- _Problem_
Below are some entries. Repeat exactly the lines from the one with "Task: estimate the r²SCAN+D3(BJ)-ATM" through the one with "Answer: cell spin", and only those.

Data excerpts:
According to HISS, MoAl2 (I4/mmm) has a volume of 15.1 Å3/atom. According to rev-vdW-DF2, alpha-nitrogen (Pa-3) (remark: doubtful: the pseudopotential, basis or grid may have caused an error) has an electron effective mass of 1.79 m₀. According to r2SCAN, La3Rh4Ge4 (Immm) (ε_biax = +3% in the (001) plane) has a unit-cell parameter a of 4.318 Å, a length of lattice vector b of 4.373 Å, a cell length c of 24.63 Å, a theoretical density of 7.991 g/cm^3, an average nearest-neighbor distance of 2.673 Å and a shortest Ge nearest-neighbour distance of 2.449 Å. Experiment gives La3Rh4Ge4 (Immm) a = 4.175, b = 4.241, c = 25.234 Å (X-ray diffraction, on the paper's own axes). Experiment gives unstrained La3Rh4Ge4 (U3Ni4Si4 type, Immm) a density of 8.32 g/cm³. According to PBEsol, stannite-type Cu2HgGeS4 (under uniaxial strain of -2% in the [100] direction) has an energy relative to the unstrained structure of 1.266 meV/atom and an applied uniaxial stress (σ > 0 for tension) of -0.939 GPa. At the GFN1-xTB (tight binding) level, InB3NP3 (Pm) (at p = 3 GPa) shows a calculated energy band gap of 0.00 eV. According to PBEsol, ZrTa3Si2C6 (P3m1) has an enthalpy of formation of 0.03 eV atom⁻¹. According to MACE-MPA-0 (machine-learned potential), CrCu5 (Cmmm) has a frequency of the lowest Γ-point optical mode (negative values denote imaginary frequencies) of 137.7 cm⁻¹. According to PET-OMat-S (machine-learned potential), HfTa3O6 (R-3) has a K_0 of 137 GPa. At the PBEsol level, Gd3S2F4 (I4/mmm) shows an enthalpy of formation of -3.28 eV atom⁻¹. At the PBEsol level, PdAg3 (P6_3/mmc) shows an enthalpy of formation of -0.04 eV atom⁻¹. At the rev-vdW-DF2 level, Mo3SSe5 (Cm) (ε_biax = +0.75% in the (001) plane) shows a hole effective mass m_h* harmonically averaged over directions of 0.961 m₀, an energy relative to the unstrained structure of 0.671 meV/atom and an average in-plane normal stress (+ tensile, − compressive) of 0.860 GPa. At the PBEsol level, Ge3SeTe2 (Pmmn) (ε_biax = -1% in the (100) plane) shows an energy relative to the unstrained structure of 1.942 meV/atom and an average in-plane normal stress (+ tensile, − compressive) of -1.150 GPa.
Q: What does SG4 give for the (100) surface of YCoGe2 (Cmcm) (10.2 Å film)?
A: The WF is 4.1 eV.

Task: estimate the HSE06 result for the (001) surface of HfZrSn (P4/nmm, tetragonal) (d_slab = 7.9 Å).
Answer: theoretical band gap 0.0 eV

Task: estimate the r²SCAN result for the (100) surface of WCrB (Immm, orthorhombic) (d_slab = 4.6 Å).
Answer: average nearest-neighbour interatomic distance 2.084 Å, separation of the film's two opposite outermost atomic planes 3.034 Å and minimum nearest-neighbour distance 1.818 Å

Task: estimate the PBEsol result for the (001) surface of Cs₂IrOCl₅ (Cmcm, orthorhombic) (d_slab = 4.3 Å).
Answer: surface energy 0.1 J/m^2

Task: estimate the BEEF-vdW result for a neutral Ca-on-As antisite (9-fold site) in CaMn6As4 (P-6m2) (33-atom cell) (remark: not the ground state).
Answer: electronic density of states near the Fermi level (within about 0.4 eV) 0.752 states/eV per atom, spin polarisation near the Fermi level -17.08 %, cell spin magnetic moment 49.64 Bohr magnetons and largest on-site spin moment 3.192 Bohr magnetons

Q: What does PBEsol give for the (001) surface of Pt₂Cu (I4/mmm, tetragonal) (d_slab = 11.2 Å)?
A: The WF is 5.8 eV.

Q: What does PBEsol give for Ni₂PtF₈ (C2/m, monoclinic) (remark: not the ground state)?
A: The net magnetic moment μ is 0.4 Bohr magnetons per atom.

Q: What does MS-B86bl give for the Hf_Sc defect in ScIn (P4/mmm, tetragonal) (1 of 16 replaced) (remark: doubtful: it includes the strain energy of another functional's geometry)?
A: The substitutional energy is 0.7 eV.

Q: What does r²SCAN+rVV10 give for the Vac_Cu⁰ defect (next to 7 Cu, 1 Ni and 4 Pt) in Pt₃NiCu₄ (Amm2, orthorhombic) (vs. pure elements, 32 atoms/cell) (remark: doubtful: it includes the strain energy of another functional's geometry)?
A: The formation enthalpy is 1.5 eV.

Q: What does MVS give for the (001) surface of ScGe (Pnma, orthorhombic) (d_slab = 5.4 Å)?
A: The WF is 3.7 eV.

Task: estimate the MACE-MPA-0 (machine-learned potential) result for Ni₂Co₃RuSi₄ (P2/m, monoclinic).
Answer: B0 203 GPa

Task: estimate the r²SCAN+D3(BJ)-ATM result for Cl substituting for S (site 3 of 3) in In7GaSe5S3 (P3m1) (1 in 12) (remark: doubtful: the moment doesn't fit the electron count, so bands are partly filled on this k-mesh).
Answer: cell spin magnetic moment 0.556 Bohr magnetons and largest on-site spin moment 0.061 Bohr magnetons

---

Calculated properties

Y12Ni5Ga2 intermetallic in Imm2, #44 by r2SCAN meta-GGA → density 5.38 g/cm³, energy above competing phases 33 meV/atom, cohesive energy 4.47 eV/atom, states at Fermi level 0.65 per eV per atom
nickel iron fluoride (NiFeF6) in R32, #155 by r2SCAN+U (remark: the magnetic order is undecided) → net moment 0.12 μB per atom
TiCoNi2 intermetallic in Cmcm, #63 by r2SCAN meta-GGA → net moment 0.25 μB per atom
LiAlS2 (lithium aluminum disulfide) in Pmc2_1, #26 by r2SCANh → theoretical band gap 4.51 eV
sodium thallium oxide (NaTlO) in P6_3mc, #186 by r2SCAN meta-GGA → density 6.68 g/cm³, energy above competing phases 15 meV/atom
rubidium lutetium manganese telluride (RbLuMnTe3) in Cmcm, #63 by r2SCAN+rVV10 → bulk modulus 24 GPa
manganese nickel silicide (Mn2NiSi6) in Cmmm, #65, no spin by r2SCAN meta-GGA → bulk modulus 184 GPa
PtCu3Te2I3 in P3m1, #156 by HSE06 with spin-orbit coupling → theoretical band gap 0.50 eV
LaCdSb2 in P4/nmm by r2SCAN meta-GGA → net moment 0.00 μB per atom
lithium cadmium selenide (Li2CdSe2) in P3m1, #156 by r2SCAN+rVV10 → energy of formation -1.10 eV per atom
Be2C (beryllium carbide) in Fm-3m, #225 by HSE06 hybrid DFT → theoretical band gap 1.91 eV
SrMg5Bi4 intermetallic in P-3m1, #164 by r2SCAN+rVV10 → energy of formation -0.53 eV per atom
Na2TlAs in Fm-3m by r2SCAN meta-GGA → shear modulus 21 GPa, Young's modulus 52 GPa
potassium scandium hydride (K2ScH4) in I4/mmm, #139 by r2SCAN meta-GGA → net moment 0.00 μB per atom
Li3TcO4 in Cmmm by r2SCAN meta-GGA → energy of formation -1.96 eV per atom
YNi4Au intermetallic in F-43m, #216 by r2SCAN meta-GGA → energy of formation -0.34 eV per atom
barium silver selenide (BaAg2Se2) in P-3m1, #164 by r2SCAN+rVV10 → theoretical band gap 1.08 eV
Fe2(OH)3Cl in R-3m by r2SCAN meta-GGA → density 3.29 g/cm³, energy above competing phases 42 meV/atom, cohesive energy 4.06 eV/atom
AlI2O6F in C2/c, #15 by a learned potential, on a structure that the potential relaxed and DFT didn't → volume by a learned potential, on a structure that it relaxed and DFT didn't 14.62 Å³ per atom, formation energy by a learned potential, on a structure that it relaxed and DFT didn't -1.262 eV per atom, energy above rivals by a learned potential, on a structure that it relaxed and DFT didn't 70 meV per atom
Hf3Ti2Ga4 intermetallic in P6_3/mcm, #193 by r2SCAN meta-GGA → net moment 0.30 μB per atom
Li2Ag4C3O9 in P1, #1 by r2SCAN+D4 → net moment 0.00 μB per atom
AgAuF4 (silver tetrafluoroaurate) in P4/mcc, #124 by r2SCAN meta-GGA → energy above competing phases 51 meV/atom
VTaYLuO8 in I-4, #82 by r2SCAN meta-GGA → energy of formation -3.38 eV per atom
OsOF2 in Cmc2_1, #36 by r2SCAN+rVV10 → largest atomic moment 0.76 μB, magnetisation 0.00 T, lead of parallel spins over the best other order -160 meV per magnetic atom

==

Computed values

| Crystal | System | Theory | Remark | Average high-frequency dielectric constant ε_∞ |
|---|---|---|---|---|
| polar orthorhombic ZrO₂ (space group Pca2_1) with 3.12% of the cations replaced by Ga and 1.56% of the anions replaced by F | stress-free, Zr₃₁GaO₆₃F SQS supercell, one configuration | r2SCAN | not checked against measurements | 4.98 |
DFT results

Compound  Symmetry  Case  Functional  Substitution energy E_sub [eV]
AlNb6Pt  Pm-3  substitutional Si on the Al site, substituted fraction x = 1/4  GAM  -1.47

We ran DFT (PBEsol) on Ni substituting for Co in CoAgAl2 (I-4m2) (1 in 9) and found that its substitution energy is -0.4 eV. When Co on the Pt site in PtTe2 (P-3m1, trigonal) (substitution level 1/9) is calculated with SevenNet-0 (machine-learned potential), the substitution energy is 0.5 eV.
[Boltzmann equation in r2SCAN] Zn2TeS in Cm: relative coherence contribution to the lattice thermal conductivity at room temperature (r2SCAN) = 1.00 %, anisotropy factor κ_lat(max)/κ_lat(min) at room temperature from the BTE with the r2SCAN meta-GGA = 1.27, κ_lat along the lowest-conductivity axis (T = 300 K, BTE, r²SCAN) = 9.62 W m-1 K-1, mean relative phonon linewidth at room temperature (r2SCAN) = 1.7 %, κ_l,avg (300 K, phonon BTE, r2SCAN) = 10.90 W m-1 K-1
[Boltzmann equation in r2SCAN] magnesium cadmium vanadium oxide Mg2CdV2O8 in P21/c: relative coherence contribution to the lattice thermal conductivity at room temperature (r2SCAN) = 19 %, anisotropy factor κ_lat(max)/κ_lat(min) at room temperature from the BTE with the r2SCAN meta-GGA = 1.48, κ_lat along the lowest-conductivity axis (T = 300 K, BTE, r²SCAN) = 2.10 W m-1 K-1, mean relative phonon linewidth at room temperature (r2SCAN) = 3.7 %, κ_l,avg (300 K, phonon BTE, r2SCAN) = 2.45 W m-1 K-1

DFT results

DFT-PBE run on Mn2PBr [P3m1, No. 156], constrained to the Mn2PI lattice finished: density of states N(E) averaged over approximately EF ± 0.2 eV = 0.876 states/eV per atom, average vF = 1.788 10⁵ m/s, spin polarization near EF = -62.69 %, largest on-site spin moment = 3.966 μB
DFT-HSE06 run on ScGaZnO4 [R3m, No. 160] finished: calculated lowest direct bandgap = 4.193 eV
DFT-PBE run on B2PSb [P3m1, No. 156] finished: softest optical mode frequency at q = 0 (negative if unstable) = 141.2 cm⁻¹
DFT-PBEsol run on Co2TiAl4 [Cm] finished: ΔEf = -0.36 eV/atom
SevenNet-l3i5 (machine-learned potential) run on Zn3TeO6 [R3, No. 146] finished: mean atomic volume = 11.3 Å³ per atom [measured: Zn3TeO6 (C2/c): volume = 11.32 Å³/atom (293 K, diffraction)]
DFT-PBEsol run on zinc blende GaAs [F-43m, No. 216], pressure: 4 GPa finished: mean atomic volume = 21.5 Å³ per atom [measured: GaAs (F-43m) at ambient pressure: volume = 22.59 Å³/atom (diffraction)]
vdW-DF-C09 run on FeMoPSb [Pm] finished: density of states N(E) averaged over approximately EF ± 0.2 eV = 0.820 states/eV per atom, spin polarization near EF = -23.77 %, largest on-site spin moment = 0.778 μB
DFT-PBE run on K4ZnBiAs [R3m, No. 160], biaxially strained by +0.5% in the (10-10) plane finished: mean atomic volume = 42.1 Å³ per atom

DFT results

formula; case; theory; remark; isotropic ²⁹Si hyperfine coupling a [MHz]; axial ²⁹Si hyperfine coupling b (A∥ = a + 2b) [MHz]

- _Completed task_
Task: estimate the r²SCAN+D3(BJ)-ATM result for Cl substituting for S (site 3 of 3) in In7GaSe5S3 (P3m1) (1 in 12) (remark: doubtful: the moment doesn't fit the electron count, so bands are partly filled on this k-mesh).
Answer: cell spin magnetic moment 0.556 Bohr magnetons and largest on-site spin moment 0.061 Bohr magnetons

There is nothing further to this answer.